[What to work on] Repeat the entries below exactly. Begin with the first line and end with the line that contains "According to r²SCAN+rVV10, Ba(110)".

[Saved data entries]

★ ★ ★

Simulation summary

At the r²SCAN+rVV10 level, MgAl2Se4(0001) covered by GaSe(0001) [P63/mmc] shows a work per unit area to separate the interface into two free surfaces of 0.24 J/m2, a shortest distance across the interface of 3.93 Å and an interface dipole (ID) of 0.02 eV.

At the r²SCAN+rVV10 level, 2L-Bi3Se4 (remark: this method failed a lab check: work of separation) shows an energy per unit area required to separate the layers of 0.312 J/m2.

At the r²SCAN+rVV10 level, TiO2(110) [P42/mnm] covered by Al4C3(0001) shows a work per unit area to separate the interface into two free surfaces of 0.94 J/m2, a shortest distance across the interface of 1.91 Å and an interface dipole (ID) of -0.90 eV.

According to r²SCAN+rVV10, Ba(110) on Pd2Si(11−21) (Fe2P structure) (remark: this method failed its lab check) has a reversible work per unit area to separate the interface into two free surfaces of 2.07 J/m2, an effective work of adhesion min(W_sep, 2γ_metal) of 0.80 J/m2 and a Young contact angle θY of 0 degrees.

According to r²SCAN+rVV10, P6/mmm YCu5(10-10) on Pnma Cs2S(101) (remark: this method failed a lab check: work of separation) has a work per unit area to separate the interface into two free surfaces of 0.76 J/m2.

According to r²SCAN+rVV10, TiSe2(0001) covered by Ti3InN(100) has a work per unit area to separate the interface into two free surfaces of 1.67 J/m2, a shortest distance across the interface of 2.54 Å and a work function of Ti3InN minus that of TiSe2 of -1.77 eV.

At the r²SCAN+rVV10 level, AlO2H(100) covered by LaCuOS(001) shows a work per unit area to separate the interface into two free surfaces of 0.60 J/m2, a shortest distance across the interface of 2.14 Å and an interface dipole (ID) of 0.96 eV.

According to r²SCAN+rVV10, Pnma Nb2C(100) on Pnma Ni2Si(001) has a work per unit area to separate the interface into two free surfaces of 4.56 J/m2, a shortest distance across the interface of 1.97 Å and a work function of Nb2C minus that of Ni2Si of -1.26 eV.

At the r²SCAN+rVV10 level, ZrGeO4(112) covered by cubic HfO2(111) shows a work per unit area to separate the interface into two free surfaces of 2.86 J/m2, a shortest distance across the interface of 1.80 Å and an interface dipole (ID) of -0.24 eV.

According to r²SCAN+rVV10, Pa-3 PtP2(110) on F-43m InSb(110) has a work per unit area to separate the interface into two free surfaces of 1.25 J/m2, a shortest distance across the interface of 2.53 Å and an interface dipole (ID) of 0.96 eV.

At the r²SCAN+rVV10 level, BeSe(100) covered by Ga2AsP(001) [zincblende (100)] shows a work per unit area to separate the interface into two free surfaces of 0.70 J/m2, a shortest distance across the interface of 2.10 Å and an interface dipole (ID) of -0.46 eV.

According to r²SCAN+rVV10, Cu3Au(111) deposited on ZrO2(210) (polar orthorhombic hafnia type) (remark: this method failed a lab check: a work of adhesion's change between two substrates) has a reversible work per unit area to separate the interface into two free surfaces of 1.04 J/m2, an effective work of adhesion min(W_sep, 2γ_metal) of 1.04 J/m2 and a Young contact angle θY of 111 degrees.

Simulation summary

ordered Ba$_{0.5}$Ca$_{0.5}$TiO$_{3}$ in P4/mmm, tetragonal, (110)-plane biaxial strain: +3%; r2SCAN; cell length a: 3.957 Å; c-axis length: 8.083 Å; density: 4.849 g/cm³; mean nearest-neighbour distance: 2.130 Å; d$_{min}$(O–first shell): 1.943 Å; maximum distance from O to its first-shell neighbors: 2.099 Å
příbramite (CuSbSe$_{2}$), (001)-plane biaxial strain: +1.5%; PBE; volume per atom: 24.9 Å^3/atom
LaRbS2 in R-3m, #166, +1% (0001) biaxial strain; WC (remark: without LO-TO splitting); highest-frequency Γ mode without LO–TO splitting: 239 cm⁻¹
ordered W$_{0.5}$Mo$_{0.5}$STe in P$\bar{6}$m2, hexagonal, at a pressure of 6 GPa; r2SCAN+rVV10; frequency of the lowest Γ-point optical mode (negative values denote imaginary frequencies): 39.00 cm⁻¹
ordered Ga$_{0.75}$Al$_{0.25}$Sb in P$\bar{4}$m2, tetragonal; PBE; G$_{H}$: 28.05 GPa; isotropic Young's modulus in the Voigt–Reuss–Hill (VRH) scheme: 69.73 GPa; elastic modulus C$_{11}$: 86.65 GPa; elastic modulus C$_{12}$: 17.42 GPa; elastic modulus C$_{13}$: 31.70 GPa; elastic modulus C$_{33}$: 71.74 GPa
TiVO4, sheet, +1.6% biaxial strain in its plane; PBEsol; DOS within ~0.2 eV of E$_{F}$: 0.579 states/eV per atom; electron spin polarization in an energy window around E$_{F}$: 99.91 %; maximum site-projected spin moment: 0.775 μ_B; strain energy per atom: 6.872 meV per atom; average in-plane stress (tensile positive): 2.782 N/m
Ge2SeS in Pmc21; LDA; formation enthalpy: -0.26 eV atom⁻¹
BN, two-dimensional (2D) nanosheet; r2SCAN+SOC; calculated smallest valence-to-conduction band gap at the same k-point: 5.429 eV
BaMgC2O6 in R-3m, +2.25% biaxial strain in the (10-10) plane; PET-OMAD-S (machine-learned potential); volume per atom: 12.5 Å^3/atom [measured: unstrained BaMgC2O6 (R-3m): volume = 12.21 Å³/atom (diffraction)]
hcp Ru in P63/mmc, at 2 GPa; EAM (force field); volume per atom: 13.5 Å^3/atom [measured: Ru (P63/mmc) at ambient pressure: volume = 13.57 Å³/atom (diffraction)]
Bi$_{2}$S$_{3}$ in Pnma, orthorhombic, under uniaxial strain of +2% in the [010] direction, other dimensions fixed; LDA; calculated smallest valence-to-conduction band gap at the same k-point: 1.130 eV [measured: Bi2S3 (Pnma): smallest direct gap = 1.7 eV (electrodeposited film)]
Ga4Al2N3P3 in P3m1, at 6 GPa; LDA; volume per atom: 14.4 Å^3/atom
ordered CdSe$_{0.5}$Te$_{0.5}$ in C2, monoclinic; r2SCAN; E − E(C222 ordering): 2.801 meV per atom
ordered CuAl$_{0.5}$Ga$_{0.5}$O$_{2}$ in P$\bar{3}$m1, trigonal, (0001)-plane biaxial strain: -2%; GW (G0W0@PBEsol); calculated VBM–CBM gap: 2.38 eV [measured: unstrained CuAl0.5Ga0.5O2 (alloy, R-3m): band gap = 2.84 eV (optical absorption)]
Mn$_{3}$ZnF$_{8}$ in P$\bar{4}$2m, tetragonal; PBEsol; CBM effective mass: 0.47 m_0
Mn$_{2}$ZnO$_{3}$ in Immm, orthorhombic; PBE+U; volume per atom: 11.0 Å^3/atom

1. F adsorbed on clean Ge(100)-p(2×2) with tilted dimers, 4.7 atoms/nm², reaction 1/2 F2(g) → F(surface), 1.28 nm² slab cell: HSE06//r²SCAN+rVV10 (remark: r2SCAN+rVV10 missed its lab check on metals) mean energy of reaction for building up this coverage from zero -3.66 eV, ΔEr averaged over the coverage interval starting at 3.1 nm⁻² and ending at this coverage -3.64 eV
2. perovskite SrTiO3 with 1 La for Sr and 1 Al for Ti in 4 formula units, lowest arrangement found, (001) film at +3% biaxial strain, space group P1, pseudocubic axes a ≤ b, single domain at 0 K and fixed strain: DFT (LDA) (remark: the same calculation in r2SCAN+rVV10 missed its lab check; for one orientation of the dopants; the cell is polar, so this may be a frozen ferroelectric's response; omits the quantum motion that keeps real SrTiO3 non-polar) lowest principal static dielectric constant 42.6, intermediate principal static dielectric constant 86.5, highest principal value of the static permittivity tensor 120
3. formation of the C₂H₂⁺/F⁻ ion pair in electron collisions with free CHF=CH molecules, parent molecule: 2-fluorovinyl radical: B2GP-PLYP-D3(BJ)//ωB97X-D3(BJ) (remark: not checked against measurements) 0 K thermochemical limit for the reaction 9.75 eV
4. WRh3 (P63/mmc): r²SCAN + Boltzmann transport (remark: this method missed its lab check) a-axis phonon-limited resistivity at 295 K 22.8 micro-ohm cm, ρph along the c axis at 295 K 18.8 micro-ohm cm, ρph,avg at 295 K (average over directions) 21.2 micro-ohm cm
5. ZB GaAs, Te_As, q = +1: DFT-r2SCAN Te self-force constant (same in all directions) 8.6 eV/Å²
6. the reaction B2* → 2 B* on Ir(111): RPBE//rev-vdW-DF2 reaction barrier measured from the adsorbed reactant 0.76 eV
7. amorphous Si₃N₄ with 4.3×10¹⁴ cm⁻² NH₂ and 4.3×10¹⁴ cm⁻² NH, reaction N-H* + RuCpEt(CO)2 → N-Ru(C5H5)(CO)2* + C2H6 (RuCpEt(CO)2 = dicarbonyl(cyclopentadienyl)(ethyl)ruthenium), at a gas pressure of 10 Pa, in a 1.16 nm² simulation cell: transition-state theory on rev-vdW-DF2//r²SCAN+rVV10 (remark: this method missed its lab check on sticking probabilities; its edge-sharing tetrahedra may be unusually reactive; one patch of a glass that a learned potential made; the slab has a lower form; with estimated vibrations) base-10 logarithm of the unimolecular rate constant from the adsorbed state in s⁻¹ at 250 °C -8.7
8. polar orthorhombic (Pca21) Hf0.5Zr0.5O2 with Al on 12.5% of the cation sites, Ge on 6.25% of the cation sites and compensating vacancies on 3.12% of the O sites, stress-free, one quasi-random Hf13Zr13Al4Ge2O62 cell, lowest unconstrained path found for polarization reversal in 32 formula units: HSE06 on r²SCAN+rVV10 geometries (remark: not checked against measurements; the polar phase is strongly distorted; the path passes a structure below both polar states) ferroelectric switching barrier 3.0 meV per formula unit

★ ★ ★

[Your solution]
Simulation summary

At the r²SCAN+rVV10 level, MgAl2Se4(0001) covered by GaSe(0001) [P63/mmc] shows a work per unit area to separate the interface into two free surfaces of 0.24 J/m2, a shortest distance across the interface of 3.93 Å and an interface dipole (ID) of 0.02 eV.

At the r²SCAN+rVV10 level, 2L-Bi3Se4 (remark: this method failed a lab check: work of separation) shows an energy per unit area required to separate the layers of 0.312 J/m2.

At the r²SCAN+rVV10 level, TiO2(110) [P42/mnm] covered by Al4C3(0001) shows a work per unit area to separate the interface into two free surfaces of 0.94 J/m2, a shortest distance across the interface of 1.91 Å and an interface dipole (ID) of -0.90 eV.

According to r²SCAN+rVV10, Ba(110) on Pd2Si(11−21) (Fe2P structure) (remark: this method failed its lab check) has a reversible work per unit area to separate the interface into two free surfaces of 2.07 J/m2, an effective work of adhesion min(W_sep, 2γ_metal) of 0.80 J/m2 and a Young contact angle θY of 0 degrees.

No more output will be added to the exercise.